What’s the recovery mechanism if there is a > 100 block fork? Does hub governance somehow have to get involved?
There are no forks and no confirmations required in cosmos, once validators agree upon state its done at the same instant.
This is true of the Cosmos hub or anything running Tendermint (to some extent, see a good point here), but I was specifically asking about a > 100 block fork on the Ethereum chain. As the article above states, the peg zone “waits for 100 blocks, the finality threshold, and implements this pseudo-finality over the non-finality chain.”
Thus, in the case that a > 100 block fork occurs, if the peg zone happens to have “pseudo-finalized” the fork that dies, then the peg zone must have some way to recover. It seems like governance or something similar is the solution here (especially considering the tokens floating around on the hub that might not really be where we think they are), but maybe I’m missing something.
We’re opting for BLS signatures over threshold signatures because the former is non-interactive which saves us coordination overhead.

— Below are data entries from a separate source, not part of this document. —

Compound; Space group; Theory; Elastic constant C66 [GPa]
Hf2MnPd; P4/mmm; ML-r²SCAN; 59.2
Sr2Co2GaN; Immm; ML-r²SCAN; 36.5
Y6Si6Ir2Rh; C2/m; ML-r²SCAN; 83.2
GaZn2CuSe4; I-42m; ML-r²SCAN; 44.5
In6RhSc; P4/mmm; ML-r²SCAN; 28.2
Ag3Mg; C2/m; ML-r²SCAN; 41.2
Nb5YSrB15; P4/mmm; ML-r²SCAN; 190.7
Pt4MnSc; P4/mmm; ML-r²SCAN; 96.1
CdScLa; I4/mmm; ML-r2SCAN+rVV10; 37.1
BaMg2InSi; P4/mmm; ML-r²SCAN; 31.3
Mo7CuCoAl; P4/mmm; ML-r²SCAN; 90.7
Ru2LaSrGe2; P4mm; ML-r²SCAN; 77.5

Witnesses will be the same set as the Cosmos Hub validators.
You’re right; just a governance solution…
BLS signatures are threshold signatures
No…The former is non-interactive while the latter is interactive afaik.
To expound, a threshold signature is only valid if a certain threshold of signature shares is computed to complete 1 signature. To do this requires coordination overhead, classifying threshold sigs as interactive, meanwhile the threshold signature doesn’t contain information about the signees.
BLS signatures OTOH has distinct signers submitting individual valid signatures. And these can optionally be aggregated without coordination overhead.
We’re opting for BLS signatures over threshold signatures because the former is non-interactive which saves us coordination overhead.
You can use BLS signatures as threshhold signatures or as plain aggregate signatures (both can be done non-interactively).
Why don’t you guys use threshold signatures?
From some “back of the napkin” math, we calculated that in the current state, BLS verification in the EVM is more expensive than verifying multiple ECDSA signatures for the number of singatures in our use case (67 or less).
How many witnesses are you going to use and how are you going to punish them for doing bad things?
The witnesses are the validators of the Cosmos Hub blockchain, and any wrongdoings will be punished through slashing on the Hub.
What’s the recovery mechanism if there is a > 100 block fork?
Governance would have to figure it out. But let’s be real, if there’s a 100 block fork in Ethereum, we’re gonna have 2 Ethereums
Hey there, just a quick question as I do not know much about interoperable frameworks: how do interoperable zones deal with security? If you have N block-chains won’t that reduce the security by a factor of N, since any one of these may be compromised? Unless you are checking each block-chain for validity, but then you lose the benefits of relying on N distinct block-chains to drive forward consensus.